TEXT SECTION
RE: Huge backpressure when using AggregateFunction with Session Window

2021-10-26 Thread Schwalbe Matthias
Hi Ori, … answering from remote …


  *   If not completely mistaken, Scala Vector is immutable, creating a copy 
whenever you append, but
  *   This is not the main problem, the vectors collected so far get 
deserialized with every incoming event (from state storage) and afterward 
serialized into stat storage
  *   This won’t matter so much if you only collect 2 or 3 events into a 
session window, but with maybe 1000 such events it does (you didn’t share your 
numbers  )
  *   For the ProcessFunction implementation you could use a Vector Builder and 
the assign the result.
  *   Regarding the "without touching the previously stored event" question, 
more detailed (I was in a rush)
 *   Windowing with ProcessFunction collects every event assigned to a 
session window into a list state … iterating/aggregating over the collected 
event only once when the window is triggered (i.e. the session is finished)
 *   While collecting the events into the list state it add()-s the new 
event to the list state
 *   For rocksdb this involves only serializing the single added event and 
appending the binary representation to the list state of the respective (key, 
session window key (namespace in Flink speak)), i.e.

REQUIRED ACTION
According to the thread on backpressure with a session window, into what does windowing with ProcessFunction collect every event assigned to a session window?

EXTRACTED DATA
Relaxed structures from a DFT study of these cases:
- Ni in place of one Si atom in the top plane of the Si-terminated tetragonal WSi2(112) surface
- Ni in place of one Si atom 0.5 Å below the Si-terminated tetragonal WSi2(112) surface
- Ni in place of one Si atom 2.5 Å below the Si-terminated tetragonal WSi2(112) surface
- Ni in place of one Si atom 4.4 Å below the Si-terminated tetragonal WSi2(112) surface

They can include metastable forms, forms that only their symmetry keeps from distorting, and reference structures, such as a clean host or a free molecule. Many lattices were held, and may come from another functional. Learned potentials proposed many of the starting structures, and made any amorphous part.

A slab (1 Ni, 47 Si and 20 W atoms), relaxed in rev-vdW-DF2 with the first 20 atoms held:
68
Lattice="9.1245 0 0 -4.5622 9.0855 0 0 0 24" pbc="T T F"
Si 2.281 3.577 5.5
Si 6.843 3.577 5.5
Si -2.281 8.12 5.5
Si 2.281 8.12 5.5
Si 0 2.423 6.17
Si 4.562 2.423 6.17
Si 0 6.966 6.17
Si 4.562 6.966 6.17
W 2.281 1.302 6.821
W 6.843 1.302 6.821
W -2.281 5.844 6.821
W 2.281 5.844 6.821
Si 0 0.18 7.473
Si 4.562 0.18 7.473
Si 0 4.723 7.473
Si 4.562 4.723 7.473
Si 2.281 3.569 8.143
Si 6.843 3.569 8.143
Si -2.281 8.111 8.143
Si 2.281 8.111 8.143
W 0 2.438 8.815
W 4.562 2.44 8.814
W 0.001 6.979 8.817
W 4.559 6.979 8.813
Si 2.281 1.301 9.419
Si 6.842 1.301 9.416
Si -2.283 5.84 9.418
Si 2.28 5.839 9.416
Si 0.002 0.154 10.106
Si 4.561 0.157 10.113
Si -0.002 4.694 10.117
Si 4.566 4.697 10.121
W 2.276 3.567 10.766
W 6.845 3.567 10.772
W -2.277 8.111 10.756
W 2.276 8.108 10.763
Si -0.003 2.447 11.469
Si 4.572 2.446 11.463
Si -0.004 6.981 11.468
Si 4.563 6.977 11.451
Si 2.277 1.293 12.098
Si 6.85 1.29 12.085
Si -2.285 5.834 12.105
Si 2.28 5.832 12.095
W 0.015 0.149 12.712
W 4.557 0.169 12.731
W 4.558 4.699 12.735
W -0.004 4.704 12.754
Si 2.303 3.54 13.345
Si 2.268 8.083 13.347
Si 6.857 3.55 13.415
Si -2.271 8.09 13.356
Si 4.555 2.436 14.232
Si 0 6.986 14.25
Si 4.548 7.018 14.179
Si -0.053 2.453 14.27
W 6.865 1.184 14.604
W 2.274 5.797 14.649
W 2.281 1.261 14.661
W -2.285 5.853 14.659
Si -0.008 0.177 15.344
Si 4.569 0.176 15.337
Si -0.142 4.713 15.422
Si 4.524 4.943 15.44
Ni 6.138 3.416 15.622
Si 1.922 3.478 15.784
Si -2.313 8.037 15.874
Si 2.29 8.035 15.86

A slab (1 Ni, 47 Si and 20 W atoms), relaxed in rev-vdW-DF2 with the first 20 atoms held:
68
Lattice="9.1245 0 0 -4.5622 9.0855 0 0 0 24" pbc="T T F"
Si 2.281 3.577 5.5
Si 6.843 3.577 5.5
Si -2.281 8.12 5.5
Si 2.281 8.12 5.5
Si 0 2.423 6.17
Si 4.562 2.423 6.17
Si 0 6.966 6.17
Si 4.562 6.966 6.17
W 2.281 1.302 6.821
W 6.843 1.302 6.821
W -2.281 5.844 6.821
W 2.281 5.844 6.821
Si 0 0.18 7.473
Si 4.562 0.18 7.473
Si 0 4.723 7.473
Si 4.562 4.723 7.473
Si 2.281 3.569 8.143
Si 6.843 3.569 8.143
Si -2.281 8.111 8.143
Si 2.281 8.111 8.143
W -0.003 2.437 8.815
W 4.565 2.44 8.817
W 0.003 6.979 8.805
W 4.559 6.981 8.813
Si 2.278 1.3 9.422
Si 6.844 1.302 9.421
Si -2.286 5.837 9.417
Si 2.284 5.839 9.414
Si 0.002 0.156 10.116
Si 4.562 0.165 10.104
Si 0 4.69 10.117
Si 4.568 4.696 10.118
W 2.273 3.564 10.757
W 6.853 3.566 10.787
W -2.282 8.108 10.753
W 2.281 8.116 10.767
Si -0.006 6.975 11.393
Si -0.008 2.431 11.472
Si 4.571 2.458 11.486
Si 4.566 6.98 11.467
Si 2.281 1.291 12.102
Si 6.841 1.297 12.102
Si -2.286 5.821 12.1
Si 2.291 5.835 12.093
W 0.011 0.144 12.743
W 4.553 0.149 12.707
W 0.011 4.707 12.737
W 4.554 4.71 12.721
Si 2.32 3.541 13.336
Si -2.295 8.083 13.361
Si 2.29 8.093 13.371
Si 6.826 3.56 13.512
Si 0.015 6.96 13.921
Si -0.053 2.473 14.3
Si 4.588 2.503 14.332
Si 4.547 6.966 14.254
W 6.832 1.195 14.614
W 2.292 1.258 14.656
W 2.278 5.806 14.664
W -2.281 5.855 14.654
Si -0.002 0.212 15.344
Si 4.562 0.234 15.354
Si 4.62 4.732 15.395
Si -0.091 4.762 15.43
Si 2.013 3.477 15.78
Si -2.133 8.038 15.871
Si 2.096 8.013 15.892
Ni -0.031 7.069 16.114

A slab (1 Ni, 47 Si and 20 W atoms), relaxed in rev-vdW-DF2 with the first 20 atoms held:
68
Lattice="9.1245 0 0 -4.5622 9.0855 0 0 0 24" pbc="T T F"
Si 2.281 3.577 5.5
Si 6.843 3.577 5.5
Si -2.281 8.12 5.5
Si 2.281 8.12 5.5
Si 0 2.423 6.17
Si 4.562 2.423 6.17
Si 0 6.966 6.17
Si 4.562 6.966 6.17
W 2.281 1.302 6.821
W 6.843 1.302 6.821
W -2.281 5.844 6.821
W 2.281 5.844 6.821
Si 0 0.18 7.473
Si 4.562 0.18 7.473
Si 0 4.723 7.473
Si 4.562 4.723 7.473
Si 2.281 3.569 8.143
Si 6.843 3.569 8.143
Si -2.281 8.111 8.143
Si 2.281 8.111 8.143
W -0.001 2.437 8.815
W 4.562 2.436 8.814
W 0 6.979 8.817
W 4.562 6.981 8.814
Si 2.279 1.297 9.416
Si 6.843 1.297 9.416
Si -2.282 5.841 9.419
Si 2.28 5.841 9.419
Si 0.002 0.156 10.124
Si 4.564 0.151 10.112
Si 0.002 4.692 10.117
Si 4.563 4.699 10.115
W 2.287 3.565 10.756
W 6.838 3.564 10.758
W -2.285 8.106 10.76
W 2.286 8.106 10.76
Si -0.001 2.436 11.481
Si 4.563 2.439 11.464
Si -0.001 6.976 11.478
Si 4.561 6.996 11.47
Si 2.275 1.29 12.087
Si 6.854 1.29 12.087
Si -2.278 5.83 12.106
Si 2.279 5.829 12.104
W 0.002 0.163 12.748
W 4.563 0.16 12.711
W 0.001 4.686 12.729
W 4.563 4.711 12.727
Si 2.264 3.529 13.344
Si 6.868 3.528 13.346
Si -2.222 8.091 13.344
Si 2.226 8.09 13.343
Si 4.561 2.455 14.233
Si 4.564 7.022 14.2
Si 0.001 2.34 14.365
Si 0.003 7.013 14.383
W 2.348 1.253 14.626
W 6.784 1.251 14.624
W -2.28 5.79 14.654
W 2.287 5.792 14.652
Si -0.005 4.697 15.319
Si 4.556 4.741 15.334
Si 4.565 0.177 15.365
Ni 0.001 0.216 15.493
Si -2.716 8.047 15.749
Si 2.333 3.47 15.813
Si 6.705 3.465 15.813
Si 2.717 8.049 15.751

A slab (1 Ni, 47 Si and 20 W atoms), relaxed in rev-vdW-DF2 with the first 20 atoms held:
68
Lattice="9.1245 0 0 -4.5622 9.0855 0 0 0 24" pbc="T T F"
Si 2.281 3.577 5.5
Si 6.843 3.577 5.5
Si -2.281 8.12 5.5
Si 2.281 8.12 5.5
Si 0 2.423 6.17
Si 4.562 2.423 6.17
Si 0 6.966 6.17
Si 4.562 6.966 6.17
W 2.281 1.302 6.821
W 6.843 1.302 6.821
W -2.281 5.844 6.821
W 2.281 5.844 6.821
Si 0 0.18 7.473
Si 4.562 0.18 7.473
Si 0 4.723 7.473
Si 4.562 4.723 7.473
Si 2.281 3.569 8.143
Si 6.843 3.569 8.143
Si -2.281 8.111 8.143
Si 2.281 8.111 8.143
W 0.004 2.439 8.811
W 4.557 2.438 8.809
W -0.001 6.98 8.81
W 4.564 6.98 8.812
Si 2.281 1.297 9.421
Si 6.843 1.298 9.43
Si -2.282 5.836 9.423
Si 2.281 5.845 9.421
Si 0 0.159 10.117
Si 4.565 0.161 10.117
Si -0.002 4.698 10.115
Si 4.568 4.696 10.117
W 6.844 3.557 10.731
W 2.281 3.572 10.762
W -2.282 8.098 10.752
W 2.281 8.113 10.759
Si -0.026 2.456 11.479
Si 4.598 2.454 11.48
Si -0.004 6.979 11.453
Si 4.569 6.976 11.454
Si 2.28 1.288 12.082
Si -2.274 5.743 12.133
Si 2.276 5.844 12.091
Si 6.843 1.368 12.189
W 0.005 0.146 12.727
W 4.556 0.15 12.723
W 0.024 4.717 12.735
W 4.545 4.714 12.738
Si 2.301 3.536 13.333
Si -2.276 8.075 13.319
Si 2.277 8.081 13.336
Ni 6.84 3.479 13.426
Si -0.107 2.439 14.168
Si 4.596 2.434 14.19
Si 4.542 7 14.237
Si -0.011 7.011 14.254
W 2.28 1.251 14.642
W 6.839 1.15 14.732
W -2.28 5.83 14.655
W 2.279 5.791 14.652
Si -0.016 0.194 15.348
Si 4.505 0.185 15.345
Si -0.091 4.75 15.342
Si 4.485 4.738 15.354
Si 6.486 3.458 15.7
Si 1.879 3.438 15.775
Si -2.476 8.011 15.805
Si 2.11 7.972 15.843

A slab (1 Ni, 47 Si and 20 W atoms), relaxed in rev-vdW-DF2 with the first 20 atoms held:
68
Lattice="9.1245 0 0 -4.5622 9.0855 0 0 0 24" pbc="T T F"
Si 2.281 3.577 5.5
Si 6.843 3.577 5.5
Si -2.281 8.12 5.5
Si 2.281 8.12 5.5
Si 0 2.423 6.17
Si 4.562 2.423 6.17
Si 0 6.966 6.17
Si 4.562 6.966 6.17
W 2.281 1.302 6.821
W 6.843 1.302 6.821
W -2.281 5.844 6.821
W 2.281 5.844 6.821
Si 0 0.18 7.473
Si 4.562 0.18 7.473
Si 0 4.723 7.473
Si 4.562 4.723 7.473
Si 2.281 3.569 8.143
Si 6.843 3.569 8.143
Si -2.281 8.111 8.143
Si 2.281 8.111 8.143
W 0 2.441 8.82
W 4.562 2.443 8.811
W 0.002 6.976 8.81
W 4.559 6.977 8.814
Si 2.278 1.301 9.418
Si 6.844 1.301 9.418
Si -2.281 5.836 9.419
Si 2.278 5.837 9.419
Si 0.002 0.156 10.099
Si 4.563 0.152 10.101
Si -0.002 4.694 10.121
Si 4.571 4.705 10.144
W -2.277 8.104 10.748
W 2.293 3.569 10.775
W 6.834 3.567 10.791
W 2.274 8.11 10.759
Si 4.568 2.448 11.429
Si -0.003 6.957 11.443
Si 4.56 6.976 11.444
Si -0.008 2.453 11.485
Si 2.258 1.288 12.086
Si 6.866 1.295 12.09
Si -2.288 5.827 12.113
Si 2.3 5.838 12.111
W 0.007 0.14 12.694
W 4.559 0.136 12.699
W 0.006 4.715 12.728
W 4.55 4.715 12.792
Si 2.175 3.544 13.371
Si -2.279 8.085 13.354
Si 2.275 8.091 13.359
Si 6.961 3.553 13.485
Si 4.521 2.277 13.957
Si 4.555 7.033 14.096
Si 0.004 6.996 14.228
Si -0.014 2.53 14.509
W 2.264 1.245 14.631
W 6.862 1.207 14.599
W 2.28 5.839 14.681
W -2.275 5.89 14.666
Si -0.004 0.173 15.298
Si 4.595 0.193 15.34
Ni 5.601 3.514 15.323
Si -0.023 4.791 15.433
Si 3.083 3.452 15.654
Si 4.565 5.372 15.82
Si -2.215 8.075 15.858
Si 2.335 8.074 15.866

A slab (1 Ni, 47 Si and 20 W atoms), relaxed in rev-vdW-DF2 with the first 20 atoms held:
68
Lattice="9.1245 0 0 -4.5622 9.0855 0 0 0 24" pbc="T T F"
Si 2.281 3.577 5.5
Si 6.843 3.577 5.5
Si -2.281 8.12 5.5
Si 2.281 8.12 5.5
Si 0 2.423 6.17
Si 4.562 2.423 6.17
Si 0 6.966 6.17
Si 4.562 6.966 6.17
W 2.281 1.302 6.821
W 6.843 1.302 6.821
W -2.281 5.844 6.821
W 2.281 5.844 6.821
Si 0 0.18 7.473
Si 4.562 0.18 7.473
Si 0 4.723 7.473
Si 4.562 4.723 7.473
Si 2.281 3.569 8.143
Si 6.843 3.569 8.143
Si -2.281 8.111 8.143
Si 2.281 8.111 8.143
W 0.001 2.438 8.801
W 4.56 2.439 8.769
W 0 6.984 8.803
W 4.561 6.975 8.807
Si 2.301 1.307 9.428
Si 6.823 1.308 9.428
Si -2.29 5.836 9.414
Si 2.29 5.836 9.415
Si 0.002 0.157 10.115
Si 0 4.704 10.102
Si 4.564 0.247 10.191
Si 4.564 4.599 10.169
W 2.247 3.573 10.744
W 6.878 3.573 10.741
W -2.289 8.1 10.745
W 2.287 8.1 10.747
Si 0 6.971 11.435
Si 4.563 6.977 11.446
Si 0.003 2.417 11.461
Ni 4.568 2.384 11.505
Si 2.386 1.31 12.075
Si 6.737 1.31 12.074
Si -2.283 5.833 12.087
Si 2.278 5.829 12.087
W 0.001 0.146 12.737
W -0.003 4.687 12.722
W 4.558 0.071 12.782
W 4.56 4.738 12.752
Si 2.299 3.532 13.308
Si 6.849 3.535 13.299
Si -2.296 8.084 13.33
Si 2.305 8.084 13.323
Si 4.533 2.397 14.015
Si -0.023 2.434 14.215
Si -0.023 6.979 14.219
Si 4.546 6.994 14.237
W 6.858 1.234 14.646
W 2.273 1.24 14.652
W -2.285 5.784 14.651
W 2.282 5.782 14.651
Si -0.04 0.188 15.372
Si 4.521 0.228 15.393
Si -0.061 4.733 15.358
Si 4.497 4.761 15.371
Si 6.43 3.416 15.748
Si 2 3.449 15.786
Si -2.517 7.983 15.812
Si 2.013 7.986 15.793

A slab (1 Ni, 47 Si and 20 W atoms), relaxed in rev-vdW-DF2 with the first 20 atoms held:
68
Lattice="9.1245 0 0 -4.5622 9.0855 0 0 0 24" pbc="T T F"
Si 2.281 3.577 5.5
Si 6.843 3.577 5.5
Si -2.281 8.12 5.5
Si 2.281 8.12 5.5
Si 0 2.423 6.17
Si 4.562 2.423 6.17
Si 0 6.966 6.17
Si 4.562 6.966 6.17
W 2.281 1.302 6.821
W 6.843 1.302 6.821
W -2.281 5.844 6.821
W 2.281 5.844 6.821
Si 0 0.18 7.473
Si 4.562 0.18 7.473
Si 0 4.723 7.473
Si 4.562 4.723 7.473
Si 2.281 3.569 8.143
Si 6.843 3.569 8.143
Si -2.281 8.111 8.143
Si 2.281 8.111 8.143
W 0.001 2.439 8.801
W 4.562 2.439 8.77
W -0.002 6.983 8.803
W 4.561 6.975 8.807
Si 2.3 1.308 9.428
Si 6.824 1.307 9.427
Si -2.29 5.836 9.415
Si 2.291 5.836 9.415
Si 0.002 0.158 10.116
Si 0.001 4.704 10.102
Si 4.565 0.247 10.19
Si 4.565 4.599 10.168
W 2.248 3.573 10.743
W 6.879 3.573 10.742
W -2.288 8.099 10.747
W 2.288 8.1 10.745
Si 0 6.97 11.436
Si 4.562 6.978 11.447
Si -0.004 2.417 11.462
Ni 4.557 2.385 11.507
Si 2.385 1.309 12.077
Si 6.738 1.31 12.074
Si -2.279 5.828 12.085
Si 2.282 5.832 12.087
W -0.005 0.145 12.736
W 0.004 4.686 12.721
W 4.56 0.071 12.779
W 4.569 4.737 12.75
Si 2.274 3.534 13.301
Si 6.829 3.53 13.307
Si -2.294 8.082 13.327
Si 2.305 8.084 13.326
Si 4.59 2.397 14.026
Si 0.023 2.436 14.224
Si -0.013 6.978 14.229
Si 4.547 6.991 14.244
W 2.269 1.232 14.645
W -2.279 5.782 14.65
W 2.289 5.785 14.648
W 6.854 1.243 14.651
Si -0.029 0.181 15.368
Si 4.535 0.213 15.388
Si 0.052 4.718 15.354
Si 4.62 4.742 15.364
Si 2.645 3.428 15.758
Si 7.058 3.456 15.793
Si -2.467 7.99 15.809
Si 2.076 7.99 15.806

THE ANSWER
A list state.